Aim of the task :: Only the stretch of the listing below that runs from the line with "modulus 42 GPa" through the line with "modulus 102.8 GPa" is to be printed, exactly and with both ends.

[Opening Materials provided section]

{"compound": "α-boron suboxide", "measured": "bulk modulus 230 GPa (polycrystal)", "method": "B3LYP", "bulk modulus B_0 [GPa]": 234}
{"compound": "rock-salt ZrC", "space_group": "Fm-3m", "measured": "bulk modulus 206 GPa (298 K)", "method": "r2SCAN", "bulk modulus B_0 [GPa]": 230}
{"compound": "monoclinic lanthanum orthophosphate (LaPO4)", "space_group": "#14", "measured": "bulk modulus 99 GPa (monazite)", "method": "PBEsol", "bulk modulus B_0 [GPa]": 114}
{"compound": "MgCr2O4", "space_group": "Cmcm", "measured": "bulk modulus 185.4 GPa (with its pressure derivative fixed at 4, by x-ray diffraction under pressure)", "method": "AM05", "bulk modulus B_0 [GPa]": 195}
{"compound": "rock-salt terbium mononitride", "measured": "bulk modulus 176 GPa (high-pressure X-ray powder diffraction to 43 GPa)", "method": "rVV10", "bulk modulus B_0 [GPa]": 159}
{"compound": "cubic gadolinium hexaboride (GdB6)", "space_group": "#221", "measured": "bulk modulus 190 GPa (single crystal, 298 K, X-ray compression)", "method": "optB86b-vdW", "bulk modulus B_0 [GPa]": 171}
{"compound": "nickel (Ni)", "measured": "bulk modulus 176 GPa (fcc, commercial purity)", "method": "BEEF-vdW", "bulk modulus B_0 [GPa]": 182}
{"compound": "Ti3SiC2", "space_group": "P63/mmc", "measured": "bulk modulus 190 GPa", "method": "OFR2", "bulk modulus B_0 [GPa]": 193}
{"compound": "rhombohedral antimony", "measured": "bulk modulus 42 GPa (trigonal)", "method": "MS2", "bulk modulus B_0 [GPa]": 48}
{"compound": "AlB2-type HfB2", "space_group": "P6/mmm", "measured": "bulk modulus 210 GPa (298 K, derived from measured Young's and shear moduli; common value for TiB2, ZrB2 and HfB2)", "method": "PET-OMAD, Reuss's bound at 300 K, on a structure that the potential relaxed and DFT didn't", "bulk modulus B_0 [GPa]": 228}
{"compound": "hP12-WB2", "space_group": "P63/mmc", "measured": "bulk modulus 349 GPa (powder, ultrasonic)", "method": "r2SCAN+rVV10", "bulk modulus B_0 [GPa]": 341}
{"compound": "orthorhombic CuSe3Br", "space_group": "#53", "method": "r2SCAN+rVV10", "bulk modulus B_0 [GPa]": 25}
{"compound": "AlB2-type TiB2", "space_group": "P6/mmm", "measured": "bulk modulus 244 GPa", "method": "r2SCAN0", "bulk modulus B_0 [GPa]": 280}
{"compound": "calcite-type magnesium carbonate", "measured": "bulk modulus 102.8 GPa (magnesite, 298 K)", "method": "r2SCAN0, Reuss's bound, as under hydrostatic pressure", "bulk modulus B_0 [GPa]": 119}
{"compound": "cubic barium fluoride", "measured": "bulk modulus 57 GPa (cubic, 293 K, polycrystal average from single-crystal data)", "method": "PET-OMAD, Reuss's bound at 300 K, on a structure that the potential relaxed and DFT didn't", "bulk modulus B_0 [GPa]": 50}
{"compound": "ilmenite ferrous titanate", "space_group": "#148", "measured": "bulk modulus 177 GPa (ilmenite, isothermal, K' fixed at 4, high-pressure X-ray diffraction)", "method": "r2SCAN, under hydrostatic pressure", "bulk modulus B_0 [GPa]": 201}
{"compound": "hexagonal lanthana", "measured": "bulk modulus 102 GPa (powder, high-pressure X-ray diffraction)", "method": "RPBE, Reuss's bound, as under hydrostatic pressure", "bulk modulus B_0 [GPa]": 101}
{"compound": "AlNb2C MAX phase", "space_group": "#194", "measured": "bulk modulus 165 GPa (polycrystal, ultrasonic speeds of sound)", "method": "r2SCAN", "bulk modulus B_0 [GPa]": 186}
{"compound": "matlockite-type lead bromofluoride", "method": "HSEsol", "bulk modulus B_0 [GPa]": 46}
{"compound": "orthorhombic molybdenum borocarbide (Mo2BC)", "space_group": "#63", "method": "rev-vdW-DF2", "bulk modulus B_0 [GPa]": 325}
{"compound": "monoclinic Mn2Al3Si3O14H3", "space_group": "#11", "method": "r2SCAN+D3", "remark": "D3 may have made this false", "bulk modulus B_0 [GPa]": 149}
{"compound": "C14 Laves phase Cr2Ti", "measured": "bulk modulus 159 GPa (C14)", "method": "PET-OMAD, Reuss's bound at 300 K, on a structure that the potential relaxed and DFT didn't", "bulk modulus B_0 [GPa]": 182}
{"compound": "molybdenum (Mo)", "measured": "bulk modulus 272.5 GPa (300 K)", "method": "optB88-vdW", "bulk modulus B_0 [GPa]": 263}
{"compound": "rock-salt SnTe", "space_group": "Fm-3m", "measured": "bulk modulus 45.7 GPa (cubic, single crystal, 80 K, from single-crystal elastic constants)", "method": "optB86b-vdW", "bulk modulus B_0 [GPa]": 44}
{"compound": "calcium metagermanate perovskite", "space_group": "#62", "system": "at the r²SCAN equilibrium geometry", "measured": "bulk modulus 194 GPa (GdFeO3-type perovskite, isothermal, from high-pressure compression)", "method": "AFQMC, under hydrostatic pressure", "remark": "in a supercell of 20 atoms, carried to the infinite crystal by the RPA", "bulk modulus B_0 [GPa]": 207}
{"compound": "rock-salt rubidium fluoride", "space_group": "#225", "measured": "bulk modulus 26.2 GPa (NaCl structure, 298 K, adiabatic)", "method": "r2SCAN+rVV10", "bulk modulus B_0 [GPa]": 33}
{"compound": "chalcopyrite-type zinc tin phosphide", "measured": "bulk modulus 69.4 GPa (chalcopyrite, 298 K)", "method": "AM05", "bulk modulus B_0 [GPa]": 71}
{"compound": "tetragonal gadolinium vanadate (GdVO4)", "space_group": "#141", "measured": "bulk modulus 114.6 GPa (powder, ultrasonic measurements)", "method": "BLYP", "bulk modulus B_0 [GPa]": 113}
{"compound": "titanite-type CaSi2O5", "space_group": "#15", "measured": "bulk modulus 178.2 GPa (titanite structure, A2/a, isothermal, high-pressure phase, K' fixed at 4, high-pressure X-ray diffraction)", "method": "r2SCAN+D3", "bulk modulus B_0 [GPa]": 185}
{"compound": "TiBe12", "space_group": "I4/mmm", "measured": "bulk modulus 117 GPa (D2b)", "method": "PBEsol", "bulk modulus B_0 [GPa]": 129}
{"compound": "α-iron(III) oxide", "measured": "bulk modulus 222 GPa (haematite, 298 K, with K' = 4.53)", "method": "rev-vdW-DF2", "bulk modulus B_0 [GPa]": 174}
{"compound": "B1 potassium iodide", "measured": "bulk modulus 11.7 GPa", "method": "B3LYP", "bulk modulus B_0 [GPa]": 10}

[Closing Materials provided section]

Task output ::
{"compound": "rhombohedral antimony", "measured": "bulk modulus 42 GPa (trigonal)", "method": "MS2", "bulk modulus B_0 [GPa]": 48}
{"compound": "AlB2-type HfB2", "space_group": "P6/mmm", "measured": "bulk modulus 210 GPa (298 K, derived from measured Young's and shear moduli; common value for TiB2, ZrB2 and HfB2)", "method": "PET-OMAD, Reuss's bound at 300 K, on a structure that the potential relaxed and DFT didn't", "bulk modulus B_0 [GPa]": 228}
{"compound": "hP12-WB2", "space_group": "P63/mmc", "measured": "bulk modulus 349 GPa (powder, ultrasonic)", "method": "r2SCAN+rVV10", "bulk modulus B_0 [GPa]": 341}
{"compound": "orthorhombic CuSe3Br", "space_group": "#53", "method": "r2SCAN+rVV10", "bulk modulus B_0 [GPa]": 25}
{"compound": "AlB2-type TiB2", "space_group": "P6/mmm", "measured": "bulk modulus 244 GPa", "method": "r2SCAN0", "bulk modulus B_0 [GPa]": 280}
{"compound": "calcite-type magnesium carbonate", "measured": "bulk modulus 102.8 GPa (magnesite, 298 K)", "method": "r2SCAN0, Reuss's bound, as under hydrostatic pressure", "bulk modulus B_0 [GPa]": 119}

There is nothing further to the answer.